Tuesday, January 30, 2007

Better Late (Canada) Than Never (U.S.)

And editorial in today's NY Times points out one crucial difference between a civilized government (in this case, Canada) and an uncivil one (the U.S.): the first acknowledges a mistake and apologizes for it; the latter denies any mistake and stonewalls any attempt to point one out.

Canada set an important example of decency when it offered a formal apology and compensation worth millions of dollars to a Syrian-born Canadian citizen who was a victim of President Bush’s use of open-ended detention, summary deportation and even torture in the name of fighting terrorism.
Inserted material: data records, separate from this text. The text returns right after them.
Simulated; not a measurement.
{"material": "amorphous Si₀.₆La₀.₄O₁.₈ on GaN", "family": "amorphous insulators on GaN and silicon carbide", "design": {"channel": "GaN", "host": "Si", "guest": "La", "share": 0.4, "nitrogen": 0}, "what": "one periodic stack of amorphous Si₀.₆La₀.₄O₁.₈ and GaN(0001), with two interfaces", "formula": "Ga120La16H18N120O81Si24", "method": "Quenched from the melt with the learned potential PET-MAD, and partly relaxed in r²SCAN with the channel's inner planes held. The barriers use this stack's line-up, HSE06 edges for the channel, and dielectric-dependent PBE0 edges for the vibrating glass. The channel is two mirrored halves, whose backs are capped with hydrogen and face each other across a gap.", "check_against_measurements": {"summary": "Barriers for holes were compared with 18 photoemission values from three groups, mostly of simple oxides on GaN. A change of insulator within one group's values was 0.63 eV off, against 1.03 eV for predicting no change, but among the metal oxides alone it was hardly better than predicting no change. Barriers for electrons failed the same check (1.6 eV off, no better than no change), and oxynitrides, the interface's own dipole and the other properties are unchecked.", "properties": {"barrier for holes": {"bar": "missed, with an error in a change of 0.63 eV, where 0.5 was allowed and predicting no change gives 1.03", "least_change_taken_as_resolved": "0.65 eV"}}, "failed": {"barrier for electrons": "an error in a change of 1.63 eV, against a bar of 0.50 and 1.60 for predicting no change"}}, "known_limit": "Against 12 measured cases on GaN and SiC, ten of this method's conduction edges were within about 0.8 eV, as often high as low. MgO's was about 3 eV too low, and that of an oxide of Al and Ti 1.5 eV too high. So a change in the barrier for electrons between insulators was no better than predicting none.", "caveats": ["By our own rule, a cell is partly crystallised if its cations' strongest Bragg peak is over half a perfect crystal's. Glassy ones have 0.15 to 0.4 of it, and some lie between.", "The hybrid's gaps of these glasses can miss those of real films by about 2 eV either way. Silica's is 9.9 eV against a measured 8.9 (Afanas'ev and Stesmans, 2000), and MgO's barriers on GaN are 2.3 eV for holes and 0.1 for electrons, against a measured 1.2 and 2.8 (Supardan and colleagues, 2019)."], "against_photoemission": "This very pair wasn't compared. In the check's SiO₂ on GaN, the barrier for holes is within 0.1 eV of the median of 2 series of measurements (whose values span 1.2 eV). This design may miss by another amount.", "quench_ps": 13.8, "partly_crystallised": false, "strongest_bragg_peak_of_the_cations": 0.201, "barriers_ev": {"electrons": 2.917, "holes": 1.283}, "r2scan_gap_at_one_k_point_ev": 2.04, "largest_force_left_ev_angstrom": 0.081, "structure_from_learned_potential": {"lattice_angstrom": [[9.567, 5.524, 0.0], [-9.567, 5.524, 0.0], [0.0, 0.0, 47.327]], "sites_fractional": [["Ga", 0.0003, 0.4964, 0.5877], ["Ga", 0.1691, 0.83, 0.598], ["Ga", 0.0023, 0.0026, 0.5956], ["Ga", 0.1745, 0.3297, 0.5915], ["Ga", 0.3409, 0.6661, 0.595], ["Ga", 0.3421, 0.1607, 0.5928], ["Ga", 0.5047, 0.4934, 0.5934], ["Ga", 0.6666, 0.8264, 0.594], ["Ga", 0.5063, 0.9959, 0.5924], ["Ga", 0.6715, 0.3336, 0.5895], ["Ga", 0.8348, 0.6661, 0.5938], ["Ga", 0.8357, 0.1636, 0.5856], ["N", 0.171, 0.6658, 0.5806], ["N", 0.3346, 0.9915, 0.5801], ["N", 0.1734, 0.1618, 0.5801], ["N", 0.3393, 0.4981, 0.5801], ["N", 0.5031, 0.8281, 0.5789], ["N", 0.503, 0.3291, 0.5782], ["N", 0.6683, 0.6588, 0.579], ["N", 0.8347, 0.996, 0.5796], ["N", 0.6713, 0.168, 0.5782], ["N", 0.8348, 0.5012, 0.5774], ["N", 0.0033, 0.8351, 0.5823], ["N", 0.006, 0.3288, 0.5778], ["Ga", 0.1695, 0.6693, 0.5387], ["Ga", 0.3326, 0.998, 0.5387], ["Ga", 0.1675, 0.1652, 0.5384], ["Ga", 0.3351, 0.501, 0.5384], ["Ga", 0.5004, 0.832, 0.5382], ["Ga", 0.4994, 0.3332, 0.5374], ["Ga", 0.6668, 0.6651, 0.5382], ["Ga", 0.8333, 0.9968, 0.5376], ["Ga", 0.6655, 0.1664, 0.5366], ["Ga", 0.8327, 0.5012, 0.5368], ["Ga", 0.0012, 0.8336, 0.5396], ["Ga", 0.002, 0.3335, 0.5363], ["N", 0.0, 0.5, 0.5244], ["N", 0.1667, 0.8333, 0.5244], ["N", 0.0, 0.0, 0.5244], ["N", 0.1667, 0.3333, 0.5244], ["N", 0.3333, 0.6667, 0.5244], ["N", 0.3333, 0.1667, 0.5244], ["N", 0.5, 0.5, 0.5244], ["N", 0.6667, 0.8333, 0.5244], ["N", 0.5, 0.0, 0.5244], ["N", 0.6667, 0.3333, 0.5244], ["N", 0.8333, 0.6667, 0.5244], ["N", 0.8333, 0.1667, 0.5244], ["Ga", 0.0, 0.5, 0.4831], ["Ga", 0.1667, 0.8333, 0.4831], ["Ga", 0.0, 0.0, 0.4831], ["Ga", 0.1667, 0.3333, 0.4831], ["Ga", 0.3333, 0.6667, 0.4831], ["Ga", 0.3333, 0.1667, 0.4831], ["Ga", 0.5, 0.5, 0.4831], ["Ga", 0.6667, 0.8333, 0.4831], ["Ga", 0.5, 0.0, 0.4831], ["Ga", 0.6667, 0.3333, 0.4831], ["Ga", 0.8333, 0.6667, 0.4831], ["Ga", 0.8333, 0.1667, 0.4831], ["N", 0.1667, 0.6667, 0.4696], ["N", 0.3333, 1.0, 0.4696], ["N", 0.1667, 0.1667, 0.4696], ["N", 0.3333, 0.5, 0.4696], ["N", 0.5, 0.8333, 0.4696], ["N", 0.5, 0.3333, 0.4696], ["N", 0.6667, 0.6667, 0.4696], ["N", 0.8333, 1.0, 0.4696], ["N", 0.6667, 0.1667, 0.4696], ["N", 0.8333, 0.5, 0.4696], ["N", 0.0, 0.8333, 0.4696], ["N", 1.0, 0.3333, 0.4696], ["Ga", 0.1667, 0.6667, 0.4282], ["Ga", 0.3333, 1.0, 0.4282], ["Ga", 0.1667, 0.1667, 0.4282], ["Ga", 0.3333, 0.5, 0.4282], ["Ga", 0.5, 0.8333, 0.4282], ["Ga", 0.5, 0.3333, 0.4282], ["Ga", 0.6667, 0.6667, 0.4282], ["Ga", 0.8333, 1.0, 0.4282], ["Ga", 0.6667, 0.1667, 0.4282], ["Ga", 0.8333, 0.5, 0.4282], ["Ga", 0.0, 0.8333, 0.4282], ["Ga", 1.0, 0.3333, 0.4282], ["N", 0.0, 0.5, 0.4147], ["N", 0.1667, 0.8333, 0.4147], ["N", 0.0, 0.0, 0.4147], ["N", 0.1667, 0.3333, 0.4147], ["N", 0.3333, 0.6667, 0.4147], ["N", 0.3333, 0.1667, 0.4147], ["N", 0.5, 0.5, 0.4147], ["N", 0.6667, 0.8333, 0.4147], ["N", 0.5, 0.0, 0.4147], ["N", 0.6667, 0.3333, 0.4147], ["N", 0.8333, 0.6667, 0.4147], ["N", 0.8333, 0.1667, 0.4147], ["Ga", 0.0, 0.5, 0.3733], ["Ga", 0.1667, 0.8333, 0.3733], ["Ga", 0.0, 0.0, 0.3733], ["Ga", 0.1667, 0.3333, 0.3733], ["Ga", 0.3333, 0.6667, 0.3733], ["Ga", 0.3333, 0.1667, 0.3733], ["Ga", 0.5, 0.5, 0.3733], ["Ga", 0.6667, 0.8333, 0.3733], ["Ga", 0.5, 0.0, 0.3733], ["Ga", 0.6667, 0.3333, 0.3733], ["Ga", 0.8333, 0.6667, 0.3733], ["Ga", 0.8333, 0.1667, 0.3733], ["N", 0.1667, 0.6667, 0.3598], ["N", 0.3333, 1.0, 0.3598], ["N", 0.1667, 0.1667, 0.3598], ["N", 0.3333, 0.5, 0.3598], ["N", 0.5, 0.8333, 0.3598], ["N", 0.5, 0.3333, 0.3598], ["N", 0.6667, 0.6667, 0.3598], ["N", 0.8333, 1.0, 0.3598], ["N", 0.6667, 0.1667, 0.3598], ["N", 0.8333, 0.5, 0.3598], ["N", 0.0, 0.8333, 0.3598], ["N", 1.0, 0.3333, 0.3598], ["H", 0.3333, 1.0, 0.3383], ["H", 0.1667, 0.1667, 0.3383], ["H", 0.3333, 0.5, 0.3383], ["H", 0.5, 0.8333, 0.3383], ["H", 0.6667, 0.6667, 0.3383], ["H", 0.6667, 0.1667, 0.3383], ["H", 0.8333, 0.5, 0.3383], ["H", 0.0, 0.8333, 0.3383], ["H", 1.0, 0.3333, 0.3383], ["Ga", 0.9997, 0.5009, 0.0005], ["Ga", 0.1657, 0.8336, 0.0007], ["Ga", 0.9987, 0.998, 0.0067], ["Ga", 0.1665, 0.334, 0.9986], ["Ga", 0.3289, 0.6621, 0.0028], ["Ga", 0.3312, 0.1663, 0.9991], ["Ga", 0.5042, 0.4998, 0.9979], ["Ga", 0.6602, 0.8294, 0.9985], ["Ga", 0.4945, 1.0, 0.9988], ["Ga", 0.6665, 0.3318, 0.0018], ["Ga", 0.8291, 0.6617, 0.9989], ["Ga", 0.8341, 0.1694, 0.001], ["N", 0.1626, 0.6672, 0.0147], ["N", 0.3312, 0.0021, 0.014], ["N", 0.1651, 0.1655, 0.0139], ["N", 0.3361, 0.4949, 0.0133], ["N", 0.4968, 0.8339, 0.0129], ["N", 0.4983, 0.3313, 0.013], ["N", 0.6657, 0.6682, 0.0131], ["N", 0.8298, 0.9979, 0.0123], ["N", 0.6631, 0.1611, 0.0139], ["N", 0.8316, 0.5, 0.0145], ["N", 0.9956, 0.8294, 0.0133], ["N", 0.0028, 0.3341, 0.014], ["Ga", 0.1656, 0.6664, 0.0554], ["Ga", 0.3337, 0.0008, 0.0548], ["Ga", 0.1685, 0.1684, 0.0554], ["Ga", 0.3343, 0.4985, 0.0545], ["Ga", 0.4998, 0.8341, 0.0545], ["Ga", 0.4998, 0.3336, 0.0544], ["Ga", 0.6663, 0.6665, 0.0542], ["Ga", 0.8311, 0.9995, 0.0552], ["Ga", 0.6655, 0.1656, 0.0549], ["Ga", 0.8334, 0.5002, 0.0551], ["Ga", 0.9993, 0.8307, 0.0554], ["Ga", 0.0012, 0.3341, 0.0548], ["N", 0.0, 0.5, 0.0684], ["N", 0.1667, 0.8333, 0.0684], ["N", 0.0, 0.0, 0.0684], ["N", 0.1667, 0.3333, 0.0684], ["N", 0.3333, 0.6667, 0.0684], ["N", 0.3333, 0.1667, 0.0684], ["N", 0.5, 0.5, 0.0684], ["N", 0.6667, 0.8333, 0.0684], ["N", 0.5, 0.0, 0.0684], ["N", 0.6667, 0.3333, 0.0684], ["N", 0.8333, 0.6667, 0.0684], ["N", 0.8333, 0.1667, 0.0684], ["Ga", 0.0, 0.5, 0.1098], ["Ga", 0.1667, 0.8333, 0.1098], ["Ga", 0.0, 0.0, 0.1098], ["Ga", 0.1667, 0.3333, 0.1098], ["Ga", 0.3333, 0.6667, 0.1098], ["Ga", 0.3333, 0.1667, 0.1098], ["Ga", 0.5, 0.5, 0.1098], ["Ga", 0.6667, 0.8333, 0.1098], ["Ga", 0.5, 0.0, 0.1098], ["Ga", 0.6667, 0.3333, 0.1098], ["Ga", 0.8333, 0.6667, 0.1098], ["Ga", 0.8333, 0.1667, 0.1098], ["N", 0.1667, 0.6667, 0.1233], ["N", 0.3333, 1.0, 0.1233], ["N", 0.1667, 0.1667, 0.1233], ["N", 0.3333, 0.5, 0.1233], ["N", 0.5, 0.8333, 0.1233], ["N", 0.5, 0.3333, 0.1233], ["N", 0.6667, 0.6667, 0.1233], ["N", 0.8333, 1.0, 0.1233], ["N", 0.6667, 0.1667, 0.1233], ["N", 0.8333, 0.5, 0.1233], ["N", 0.0, 0.8333, 0.1233], ["N", 1.0, 0.3333, 0.1233], ["Ga", 0.1667, 0.6667, 0.1646], ["Ga", 0.3333, 1.0, 0.1646], ["Ga", 0.1667, 0.1667, 0.1646], ["Ga", 0.3333, 0.5, 0.1646], ["Ga", 0.5, 0.8333, 0.1646], ["Ga", 0.5, 0.3333, 0.1646], ["Ga", 0.6667, 0.6667, 0.1646], ["Ga", 0.8333, 1.0, 0.1646], ["Ga", 0.6667, 0.1667, 0.1646], ["Ga", 0.8333, 0.5, 0.1646], ["Ga", 0.0, 0.8333, 0.1646], ["Ga", 1.0, 0.3333, 0.1646], ["N", 0.0, 0.5, 0.1782], ["N", 0.1667, 0.8333, 0.1782], ["N", 0.0, 0.0, 0.1782], ["N", 0.1667, 0.3333, 0.1782], ["N", 0.3333, 0.6667, 0.1782], ["N", 0.3333, 0.1667, 0.1782], ["N", 0.5, 0.5, 0.1782], ["N", 0.6667, 0.8333, 0.1782], ["N", 0.5, 0.0, 0.1782], ["N", 0.6667, 0.3333, 0.1782], ["N", 0.8333, 0.6667, 0.1782], ["N", 0.8333, 0.1667, 0.1782], ["Ga", 0.0, 0.5, 0.2195], ["Ga", 0.1667, 0.8333, 0.2195], ["Ga", 0.0, 0.0, 0.2195], ["Ga", 0.1667, 0.3333, 0.2195], ["Ga", 0.3333, 0.6667, 0.2195], ["Ga", 0.3333, 0.1667, 0.2195], ["Ga", 0.5, 0.5, 0.2195], ["Ga", 0.6667, 0.8333, 0.2195], ["Ga", 0.5, 0.0, 0.2195], ["Ga", 0.6667, 0.3333, 0.2195], ["Ga", 0.8333, 0.6667, 0.2195], ["Ga", 0.8333, 0.1667, 0.2195], ["N", 0.1667, 0.6667, 0.233], ["N", 0.3333, 1.0, 0.233], ["N", 0.1667, 0.1667, 0.233], ["N", 0.3333, 0.5, 0.233], ["N", 0.5, 0.8333, 0.233], ["N", 0.5, 0.3333, 0.233], ["N", 0.6667, 0.6667, 0.233], ["N", 0.8333, 1.0, 0.233], ["N", 0.6667, 0.1667, 0.233], ["N", 0.8333, 0.5, 0.233], ["N", 0.0, 0.8333, 0.233], ["N", 1.0, 0.3333, 0.233], ["H", 0.3333, 1.0, 0.2546], ["H", 0.1667, 0.1667, 0.2546], ["H", 0.3333, 0.5, 0.2546], ["H", 0.5, 0.8333, 0.2546], ["H", 0.6667, 0.6667, 0.2546], ["H", 0.6667, 0.1667, 0.2546], ["H", 0.8333, 0.5, 0.2546], ["H", 0.0, 0.8333, 0.2546], ["H", 1.0, 0.3333, 0.2546], ["Si", 0.8428, 0.4854, 0.6418], ["O", 0.2564, 0.0063, 0.7013], ["O", 0.3143, 0.0093, 0.9161], ["O", 0.285, 0.2432, 0.7242], ["Si", 0.2419, 0.6275, 0.7111], ["O", 0.0151, 0.2227, 0.7407], ["O", 0.6037, 0.1292, 0.8884], ["O", 0.8353, 0.1924, 0.9624], ["O", 0.9141, 0.6561, 0.8545], ["O", 0.467, 0.8793, 0.8329], ["O", 0.7449, 0.0504, 0.8432], ["La", 0.547, 0.6565, 0.6633], ["O", 0.8997, 0.3656, 0.816], ["O", 0.6343, 0.3582, 0.8539], ["Si", 0.3076, 0.9168, 0.9433], ["O", 0.7123, 0.7938, 0.8428], ["La", 0.8715, 0.2988, 0.7122], ["O", 0.1656, 0.3232, 0.6306], ["Si", 0.9387, 0.0563, 0.7323], ["O", 0.3071, 0.7866, 0.926], ["O", 0.6779, 0.7843, 0.6297], ["O", 0.9462, 0.5661, 0.7752], ["O", 0.9281, 0.0013, 0.8203], ["La", 0.9109, 0.1759, 0.7911], ["O", 0.6347, 0.3546, 0.7812], ["La", 0.5351, 0.236, 0.9217], ["O", 0.5773, 0.8643, 0.683], ["O", 0.1776, 0.829, 0.6371], ["O", 0.1841, 0.8078, 0.8649], ["O", 0.6349, 0.9069, 0.9074], ["Si", 0.5181, 0.3147, 0.6452], ["O", 0.5307, 0.2939, 0.6782], ["La", 0.8687, 0.0945, 0.9182], ["O", 0.901, 0.5012, 0.6734], ["Si", 0.6092, 0.9851, 0.8189], ["Si", 0.6178, 0.1975, 0.7781], ["O", 0.2314, 0.7436, 0.6921], ["O", 0.1954, 0.176, 0.671], ["O", 0.4288, 0.2846, 0.817], ["Si", 0.5346, 0.4103, 0.796], ["O", 0.5046, 0.4473, 0.633], ["O", 0.8532, 0.6316, 0.6324], ["O", 0.7958, 0.0353, 0.716], ["La", 0.4332, 0.9144, 0.8792], ["O", 0.0899, 0.4829, 0.7133], ["O", 0.7974, 0.4541, 0.728], ["Si", 0.2838, 0.3354, 0.8801], ["O", 0.9947, 0.2848, 0.8875], ["O", 0.3793, 0.1207, 0.8634], ["O", 0.551, 0.0056, 0.6289], ["Si", 0.2004, 0.118, 0.7021], ["O", 0.1, 0.634, 0.8196], ["La", 0.6911, 0.5962, 0.8674], ["O", 0.6898, 0.7055, 0.9193], ["O", 0.6695, 0.9399, 0.7927], ["Si", 0.8332, 0.3352, 0.9509], ["O", 0.6277, 0.5559, 0.812], ["Si", 0.6984, 0.6809, 0.7221], ["Si", 0.0774, 0.1865, 0.6518], ["La", 0.7566, 0.7879, 0.7925], ["O", 0.7513, 0.2129, 0.7606], ["O", 0.4411, 0.391, 0.8676], ["O", 0.6413, 0.7854, 0.7335], ["O", 0.6849, 0.3191, 0.9633], ["Si", 0.2906, 0.6357, 0.9347], ["O", 0.1773, 0.1981, 0.8638], ["Si", 0.8952, 0.5972, 0.7452], ["O", 0.9932, 0.243, 0.6709], ["O", 0.3024, 0.3019, 0.9136], ["O", 0.908, 0.9772, 0.7617], ["O", 0.9494, 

with their translation, rigid rotation, symmetry number and spin. Calculated vibrations are r²SCAN+rVV10's harmonic ones, of the whole molecule and of the surface's light atoms that it engages. A small imaginary one counts as real, and any under 50 cm⁻¹ is raised to that. Estimated vibrations come from a rule of ours, which turns a gas's rigid motions into soft vibrations and is fitted to calculated ones, so their prefactors are only typical ones. On 919 calculated states, most of them outside that fit, it misses the free energy's thermal part by 12% on average (about 13-fold in a rate at 280 °C), and by far more with bulky ligands, so it's shifted to match a like calculated state where there is one. Every site is taken to cover 0.2 nm², to match the calculated one, to ignore its neighbours and to trap each molecule that strikes it while it's empty. Desorption follows from that by detailed balance. “At once” marks a constant over kT/h, about 10¹³ s⁻¹, where this theory fails and no spread is given. A reaction's rate is how fast an unreacted site is converted for good, if that were its only reaction. A product can fall back until its by-product leaves, or until a further step uses it up, which is assumed to take a second. Only the time that a site spends unreacted is counted, so a rate can exceed that step's. An H atom that splits off an arriving molecule on a metal is assumed not to return. The rate includes the wait for a molecule, so it can't exceed the collisions, and methods that all reach that limit may still differ on the barrier. Tunnelling, other conformers and a weakly bound molecule's free gliding are left out, so the spread isn't the whole error. These are single steps on an ideal face, and not rates of growth.", "celsius": [250, 400, 550], "pressures_Pa": {"precursor": 10, "co-reactant": 100}}, "surfaces": {"Cu(100)": {"is": "bare Cu(100)", "work_function_eV": {"r²SCAN+rVV10": 4.66}}, "SiO₂": {"is": "amorphous SiO₂ with 4.1 OH per nm²", "note": "This is one patch of 1.5 nm² of one glass, whose sites differ from each other and from other patches'. It has strained small rings, and hollows about 5 Å deep.", "slab's_band_edges_from_the_vacuum_eV": {"r²SCAN+rVV10": {"highest_filled": -8.15, "lowest_empty": -1.93}, "HSE06-D3(BJ)": {"highest_filled": -9.09, "lowest_empty": -1.75}}}}, "precursor_on_the_clean_surfaces": {"Cu(100)": {"cell": "1.01 nm², 64 atoms before the gas, 4×4 k-points and 540 eV", "doubts": ["Some of these results are doubtful; see the notes after them."], "whole_molecule": {"held_by": "4 bonds between its Cl and the face's Cu", "shortest_distances_Å": {"its Cl to the face's Cu": 2.29}, "its_most_stretched_bond": "Mo–Cl, by 6%", "bader_charge_of_the_bound_molecule_e": -1.01, "binding_energy_eV": {"r²SCAN+rVV10": -3.66, "rev-vdW-DF2": -2.81, "optB88-vdW": -2.9, "spread": "0.85 eV (23%)"}, "vibrations": "calculated", "desorption": {"log10_prefactor_per_second_at_400_C": 17.1, "log10_rate_constant_per_second": {"r²SCAN+rVV10": [-16.8, -9.2, -4.4], "rev-vdW-DF2": [-8.6, -2.8, 0.8], "optB88-vdW": [-9.5, -3.5, 0.2], "spread": [8.2, 6.4, 5.2]}}}, "fastest_reaction_by_r²SCAN+rVV10_at_400_C": {"equation": "MoOCl₄ → MoOCl₃* + Cl*", "doubts": ["Some of these results are doubtful; see the notes after them."], "sort": "scission of its Mo–Cl bond", "bader_charge_of_the_gas's_atoms_at_its_end_e": -1.26, "reaction_energy_eV": {"r²SCAN+rVV10": -3.82, "rev-vdW-DF2": -2.78, "optB88-vdW": -2.83, "spread": "1.04 eV (27%)"}, "vibrations": "calculated", "notes_on_the_results": {"doubts": ["No barrier was found on the path to its product, so its rate is an upper limit."]}}, "log10_rate_of_the_fastest_reaction_per_site_per_second": {"r²SCAN+rVV10": [4.2, 4.1, 4.1], "rev-vdW-DF2": [4.2, 4.1, 3.8], "optB88-vdW": [4.2, 4.1, 3.9], "spread": [0.0, 0.0, 0.3]}, "notes_on_the_results": {"doubts": ["The single point of the bound molecule has a force of 0.10 eV/Å, where the run that made its structure had 0.02. That run had 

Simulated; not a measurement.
{"material": "amorphous Al₀.₉Ga₀.₁O₁.₅ on GaN", "family": "amorphous insulators on GaN and silicon carbide", "design": {"channel": "GaN", "host": "Al", "guest": "Ga", "share": 0.1, "nitrogen": 0}, "what": "one periodic stack of amorphous Al₀.₉Ga₀.₁O₁.₅ and GaN(0001), with two interfaces", "formula": "Al47Ga125H18N120O87", "method": "Quenched from the melt with the learned potential PET-MAD, and partly relaxed in r²SCAN with the channel's inner planes held. The barriers use this stack's line-up, HSE06 edges for the channel, and dielectric-dependent PBE0 edges for the vibrating glass. The channel is two mirrored halves, whose backs are capped with hydrogen and face each other across a gap.", "check_against_measurements": {"summary": "Barriers for holes were compared with 18 photoemission values from three groups, mostly of simple oxides on GaN. A change of insulator within one group's values was 0.63 eV off, against 1.03 eV for predicting no change, but among the metal oxides alone it was hardly better than predicting no change. Barriers for electrons failed the same check (1.6 eV off, no better than no change), and oxynitrides, the interface's own dipole and the other properties are unchecked.", "properties": {"barrier for holes": {"bar": "missed, with an error in a change of 0.63 eV, where 0.5 was allowed and predicting no change gives 1.03", "least_change_taken_as_resolved": "0.65 eV"}}, "failed": {"barrier for electrons": "an error in a change of 1.63 eV, against a bar of 0.50 and 1.60 for predicting no change"}}, "known_limit": "Against 12 measured cases on GaN and SiC, ten of this method's conduction edges were within about 0.8 eV, as often high as low. MgO's was about 3 eV too low, and that of an oxide of Al and Ti 1.5 eV too high. So a change in the barrier for electrons between insulators was no better than predicting none.", "caveats": ["By our own rule, a cell is partly crystallised if its cations' strongest Bragg peak is over half a perfect crystal's. Glassy ones have 0.15 to 0.4 of it, and some lie between.", "The hybrid's gaps of these glasses can miss those of real films by about 2 eV either way. Silica's is 9.9 eV against a measured 8.9 (Afanas'ev and Stesmans, 2000), and MgO's barriers on GaN are 2.3 eV for holes and 0.1 for electrons, against a measured 1.2 and 2.8 (Supardan and colleagues, 2019)."], "against_photoemission": "This very pair wasn't compared. In the check's Al₂O₃ on GaN, the insulator's conduction edge over the channel's valence edge is 0.13 eV above the median of 3 series of measurements (whose values span 0.8 eV), and the barrier for holes is within 0.1 eV of the median of 2 series of measurements (whose values span 0.8 eV). This design may miss by another amount.", "quench_ps": 13.8, "partly_crystallised": false, "strongest_bragg_peak_of_the_cations": 0.171, "barriers_ev": {"electrons": 1.82, "holes": 1.824}, "r2scan_gap_at_one_k_point_ev": 2.299, "largest_force_left_ev_angstrom": 0.096, "structure_from_learned_potential": {"lattice_angstrom": [[9.567, 5.524, 0.0], [-9.567, 5.524, 0.0], [0.0, 0.0, 45.571]], "sites_fractional": [["Ga", 0.9949, 0.4898, 0.6134], ["Ga", 0.1655, 0.827, 0.6129], ["Ga", 0.0027, 0.9969, 0.6154], ["Ga", 0.1648, 0.3286, 0.6139], ["Ga", 0.327, 0.6606, 0.616], ["Ga", 0.3362, 0.1569, 0.6154], ["Ga", 0.4894, 0.4899, 0.6165], ["Ga", 0.666, 0.8305, 0.6152], ["Ga", 0.4974, 0.9968, 0.6162], ["Ga", 0.6656, 0.3378, 0.6177], ["Ga", 0.8319, 0.6673, 0.6146], ["Ga", 0.8311, 0.1646, 0.6165], ["N", 0.1617, 0.6579, 0.6007], ["N", 0.333, 0.9927, 0.6002], ["N", 0.1713, 0.164, 0.6017], ["N", 0.3298, 0.497, 0.6011], ["N", 0.4969, 0.8282, 0.6024], ["N", 0.4978, 0.3297, 0.6017], ["N", 0.6587, 0.6591, 0.6027], ["N", 0.8342, 0.9983, 0.602], ["N", 0.6645, 0.168, 0.6031], ["N", 0.832, 0.5002, 0.6013], ["N", 0.9998, 0.8311, 0.6004], ["N", 0.9969, 0.3246, 0.6004], ["Ga", 0.1663, 0.6654, 0.5582], ["Ga", 0.3339, 0.9997, 0.558], ["Ga", 0.1677, 0.1662, 0.5587], ["Ga", 0.3334, 0.5, 0.5585], ["Ga", 0.4993, 0.8326, 0.5591], ["Ga", 0.5001, 0.3331, 0.559], ["Ga", 0.6651, 0.6653, 0.5591], ["Ga", 0.8339, 0.0003, 0.559], ["Ga", 0.6664, 0.1674, 0.5596], ["Ga", 0.8326, 0.4998, 0.5587], ["Ga", 1.0, 0.8333, 0.5581], ["Ga", 0.9994, 0.3317, 0.558], ["N", 0.0, 0.5, 0.5447], ["N", 0.1667, 0.8333, 0.5447], ["N", 0.0, 0.0, 0.5447], ["N", 0.1667, 0.3333, 0.5447], ["N", 0.3333, 0.6667, 0.5447], ["N", 0.3333, 0.1667, 0.5447], ["N", 0.5, 0.5, 0.5447], ["N", 0.6667, 0.8333, 0.5447], ["N", 0.5, 0.0, 0.5447], ["N", 0.6667, 0.3333, 0.5447], ["N", 0.8333, 0.6667, 0.5447], ["N", 0.8333, 0.1667, 0.5447], ["Ga", 0.0, 0.5, 0.5017], ["Ga", 0.1667, 0.8333, 0.5017], ["Ga", 0.0, 0.0, 0.5017],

Last week’s announcement by Prime Minister Stephen Harper came more than four years after the nightmare began for the Canadian, Maher Arar, a 36-year-old software engineer. On his way back from a family vacation, he was detained by U.S. officials at Kennedy Airport on the basis of unsubstantiated information from the Canadian police. After being held in solitary confinement in a Brooklyn detention center and interrogated without proper access to legal counsel, he was sent to Syria, where he was imprisoned for nearly a year and tortured.

It was all part of a legally and morally unsupportable practice known as extraordinary rendition, the deportation of terrorism suspects to countries where the regimes are known to use torture and to disdain basic human rights protections.
[Emphasis added]

Both governments made mistakes. The Canadian government's "unsubstantiated information" started the ball rolling (although it can be argued that the first element in this sequence was that Mr. Arar was Syrian by birth, and hence suspicious). It is refreshing to see that nation accept responsibility for its mistake and to offer an apology and restitution. It is further encouraging to see Canada's ongoing efforts to get Mr. Arar's name cleared and off all of the US "lists."

And the US response to all of this?

Not only has the Bush administration refused to apologize to Mr. Arar, but Justice Department lawyers are also brandishing a dubious claim of state secrets and fighting a lawsuit brought by Mr. Arar in this country. Bush administration officials insist that they have “new intelligence” that justifies keeping Mr. Arar on the watch list. That intelligence has not been disclosed, but Canadian officials who have reviewed the information are unpersuaded. [Emphasis added]

No acknowledgment of a mistake, no apology, just the deliberate manufacturing of a new mistake and more posturing.

Shameful.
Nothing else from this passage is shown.